Transformer inrush can happen with a step voltage increase at the wrong point on wave. The inrush may be 25 times FLA.
This may be an issue with the battery charger transformers and improper phasing of the sources.

PLEASE VERIFY THAT BOTH SOURCES ARE A-A, B-B, and C-C.

Keith and others: Feel free to speculate.
Can you provide the make and model of the ATS. That will eliminate a lot of speculation.

Bill
--------------------
"Why not the best?"
Jimmy Carter

 

[bozic77]

- The issue appears to be on 230kV side; 75kVA transformer is stepped down from 230kV line. Once 230kV breaker trips (due to intentional, planned trip), there is a charge from 230kV underground cable (about 7km long) between two stations; one of the path to the ground is through this unit which causes a surge on the system on 230 kV HV side, reflecting it to LV (208V) side.

- model for the ATS is ASCO 300 Series.

 

[waross]

CONTROL FEATURES(continued) IN PHASE MONITOR FOR MOTOR LOAD TRANSFER
In phase monitoring logic controls transfer and retransfer of motor loads, so that inrush currents do not exceed normal starting currents. It avoids nuisance tripping of circuit breakers and mechanical damage to motor couplings.
The Motor Load Transfer feature is built into the controller.
DIP switch S1 (actuator 5) activates this feature: right = ON, left = OFF.
FUNCTIONS 1 DIP SWITCH
enable Actuator 5 on
disable Actuator 5 off
Shaded DIP switches are standard factory setting

The standard factory setting is OFF
This feature is used when transferring from Emergency power to Normal power.
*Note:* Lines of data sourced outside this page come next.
Calculated properties

compound & space group & method & ΔE$_f$ [eV/atom] \\
\hline
Pd5AgZn6 & Cmmm & r2SCAN meta-GGA & -0.5 \\
SrAu$_2$In$_3$ & C2/m & r2SCAN meta-GGA & -0.5 \\
Ba$_3$CrN$_4$ & Pbca & r2SCAN meta-GGA & -1.0 \\
TmCuSi & P6$_3$/mmc & r2SCAN meta-GGA & -0.7 \\
orthorhombic Ru₂ZnB & Cmcm, #63 & r2SCAN meta-GGA & -0.2 \\
La$_6$Ir$_3$O & Cmc2$_1$ & r2SCAN meta-GGA & -1.2 \\
Zr$_5$Co$_2$Bi$_2$ & Cmce & r2SCAN meta-GGA & -0.3 \\
MgPdAu$_2$ & I$\bar{4}$m2 & r2SCAN meta-GGA & -0.5 \\
Ca5Pd4Pt & P4/mmm & r2SCAN meta-GGA & -0.7 \\
FrAcS$_2$ & R$\bar{3}$m & r²SCAN+rVV10 & -2.1 \\
Cs3YPu2Se6 & C2/m & r²SCAN+rVV10 & -1.9 \\
ScAsO4·H2O & P-1 & r2SCAN meta-GGA & -2.0 \\
Y$_3$CuGa$_2$Al$_3$ & P$\bar{6}$2m & r2SCAN meta-GGA & -0.7 \\
RbNiInBr$_6$ & P312 & r²SCAN+U+rVV10 & -1.1 \\
PrAuPb & P6$_3$/mmc & r2SCAN meta-GGA & -0.7 \\
K$_3$NiH$_5$ & P4/mbm & r2SCAN meta-GGA & -0.3 \\
GdCoSi$_2$ & Cmcm & r2SCAN meta-GGA & -0.7 \\
La3Ni6Rh2Pt & R-3m & r2SCAN meta-GGA & -0.4 \\
Ag2W2O7 & P-1 & r2SCAN meta-GGA & -1.7 \\
MgHfPt & Pnma & r2SCAN meta-GGA & -0.9 \\
Ti2Ir5ZnB2 & P4/mbm & r2SCAN meta-GGA & -0.7 \\
Sr2RhCu3 & Fmmm & r2SCAN meta-GGA & -0.1 \\
KPbGaTe3 & Cmcm & r²SCAN+rVV10 & -0.7 \\
RhBi$_4$Te & C2/c & r²SCAN+rVV10 & -0.1 \\
TaCrP & P$\bar{6}$2m & r2SCAN meta-GGA & -0.7 \\
Na$_8$CmSi$_6$O$_{18}$ & R$\bar{3}$m & r2SCAN meta-GGA & -2.7 \\
Rb2TeS3 & P21/c & r²SCAN+rVV10 & -0.9 \\
LaY$_2$Ag$_2$ & Cmcm & r2SCAN meta-GGA & -0.2 \\
monoclinic C₉H₄BrNS₃ & C2/c & r²SCAN+rVV10 & 0.2 \\
Ba2Au5Ga3 & Ibam & r2SCAN meta-GGA & -0.6 \\
Y$_2$TiPt$_4$Ga$_3$ & P$\bar{4}$m2 & r2SCAN meta-GGA & -1.0 \\
Li$_2$ZrSe$_2$S & Immm & r2SCAN meta-GGA & -1.6 \\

If the transfer to emergency delay is used the transfer should occurs after a time delay(up to 5 minutes).For immediate transfer press the Bypass Time Delay button.

Is this feature activated?The ATCO 300 appears to be a very fast transfer switch. No neutral delay is possible.
Suggestion. If the 230 kV is disconnected at the source, we may be seeing capacitive discharge raising the voltages.
If the cable is ringing it will ring at a frequency dependent on the combined capacitance and induction of the cable.
That would explain the subsequent peak several cycles after the initial event.
Now the puzzle is: What components in the loads will suffer severe current transients with a phase shift in applied voltage.

Bill
--------------------
"Why not the best?"
Jimmy Carter

 

[waross]

Do the battery charger have transformers ahead of the rectifiers?
A step change in the voltage to a transformer will cause an inrush.

Bill
--------------------
"Why not the best?"
Jimmy Carter